State Sen. Lowe Finney, who chairs the Democratic caucus in the Tennessee Senate, announced Wednesday that he won't seek a third term.
The Jackson attorney ruled out a run for governor next year, but wouldn't say whether he will make a bid for Jackson mayor.
"My focus again is on my district and what folks in West Tennessee need me to work on for the next several months," Finney told reporters in a phone interview. "And that's what I'm going to be doing."
Finney in 2006 defeated incumbent Sen. Don McLeary, who had earlier switched parties to become a Republican, by about 500 votes. Finney's win represented the only legislative seat that changed party hands that year, and Democrats have experienced heavy losses in every legislative election since then.

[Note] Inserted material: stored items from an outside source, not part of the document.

Computed values

At the r2SCAN+U level, CoO2H (space group Pmn2_1) shows a magnetic moment of 0.00 μB/atom.

According to PBE, AlCo4Si3 (space group R3) has a magnetic moment of 0.12 μB/atom.

According to rev-vdW-DF2, Cs2Mg2I5Br (space group I4/mmm) has a magnetic moment of 0.00 μB/atom.

According to r2SCAN+rVV10, Na2Sr(OH)2S·6H2O (space group Cm) has a magnetic moment of 0.00 μB/atom.

At the r2SCAN level, UPa2 (space group P6_3mc) shows a magnetic moment of 0.00 μB/atom.

According to r2SCAN, Ac3Pt4Si (space group P-6) has a magnetic moment of 0.00 μB/atom.

At the r2SCAN level, BaFeGe2O6 (space group I4/mmm) shows a magnetic moment of 0.00 μB/atom.

According to r2SCAN+rVV10, Cs3As7 (space group P21) has a magnetic moment of 0.00 μB/atom.

According to r2SCAN, Fe3P (space group I-4) has a magnetic moment of 1.74 μB/atom. Experiment gives it a saturation moment per atom of 1.38 μB.

According to HSE06+D3, AsPTe3 (space group P1) has a magnetic moment of 0.00 μB/atom.

According to r2SCAN, Li47N11Te7 (space group Cm) has a magnetic moment of 0.00 μB/atom.

According to r2SCAN, Cu2BiF7 (space group C2/c) has a magnetic moment of 0.00 μB/atom.

According to PBE, rock-salt ZrS (space group Fm-3m) has a magnetic moment of 0.00 μB/atom.

According to r2SCAN, Ta3W2Ge3C (space group P63/mcm) has a magnetic moment of 0.00 μB/atom.

According to r2SCAN, LiVO2 (space group C2/m) has a magnetic moment of 0.00 μB/atom.

According to r2SCAN+rVV10, PbCrO3 (space group R-3) has a magnetic moment of 0.40 μB/atom.

At the r2SCAN+rVV10 level, WNaCs2Cl6 (space group Fm-3m) shows a magnetic moment of 0.00 μB/atom.

According to r2SCAN, MoCoBa2O6 (space group I4/mmm) has a magnetic moment of 0.00 μB/atom.

According to r2SCAN+U, FeTlF4 (space group C2/c) has a magnetic moment of 0.00 μB/atom.

According to r2SCAN+rVV10, Ag3PSe4 (space group I-42m) has a magnetic moment of 0.00 μB/atom.

At the HSE06 level, MgF2 (space group I4_1/amd) shows a magnetic moment of 0.00 μB/atom.

At the vdW-DF3-opt2 level, ZrPCl (space group Pmmn) shows a magnetic moment of 0.00 μB/atom.

According to r2SCAN, Be2LaSi2 (space group I4/mmm) has a magnetic moment of 0.00 μB/atom.

At the HSE06 level, Na3BO3 (space group Pmmn) shows a magnetic moment of 0.00 μB/atom.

In a 2010 rematch, Finney beat McLeary by about 1,200 votes.
Six of the Democrats' seven seats in the 33-member Senate are up for election next year. Finney's will be the second open seat among them following the announcement in May that Sen. Douglas Henry of Nashville won't seek re-election.
Finney, who as caucus chairman is the No. 2 Democrat in the Senate, argued that the future isn't bleak for Democrats.

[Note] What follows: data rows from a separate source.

[WC] Cu2IrMg4, slab cut parallel to the (0001) plane, ≈14-Å-thick layer with the outermost Mg substituted by Cd, indices in the ordered crystal's lattice basis: DOS within ~0.2 eV of EF = 0.543 states/eV per atom
[PBEsol+DMFT] Co4Ca2Ge3P (P4mm), Ge_P⁰, 40-atom host supercell: largest long-lived d-shell local moment in the paramagnetic state = 0.244 μB, max. d-shell μ_inst = 1.383 μB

First-principles data

Calculations on fluorite-type mercuric fluoride with DD-r2SCANH with spin-orbit coupling yield a DD-r2SCANH minimum direct gap minus fundamental gap of 0.00 eV. With DD-r2SCANH with spin-orbit coupling, we obtain for the cesium tin oxide Cs₂SnO₂ (P2₁/m) a DD-r2SCANH minimum direct gap minus fundamental gap of 0.01 eV.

Calculated properties

r2SCAN gives Ag₄Ba₃Ca₄ [No. 71] a Bader volume averaged over Ba sites of 33.9 Å3, a Bader volume averaged over Ca sites of 20.9 Å3 and a Bader volume averaged over Ag sites of 51.8 Å3.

"It's no secret it's been tough for Democrats for the last few cycles, both in the House and Senate," he said. "What we've got to do now is focus on finding good candidates who can take that time to really join the fight and put their name on the ballot and run because I'm confident there are people who can win if they'll run."
As part of the 2010 redistricting process, Senate District 27 kept Madison County, but lost Gibson and Carroll counties. But it added Crockett, Dyer, Lake and Lauderdale counties. Finney said the new district map didn't play into his decision to retire.
"Absolutely not," he said. "I was pleased with the welcome reception I received in all the counties. I hate that I'm not going to be able to run a race with them."
State Republican Party Chairman Chris Devaney suggested in a release that Finney's announcement is related to the declared GOP candidacy of Jackson businessman Ed Jackson.
"He saw we have strong GOP candidates this cycle, like Ed Jackson, and decided taking on a Republican was a losing cause," Devaney said.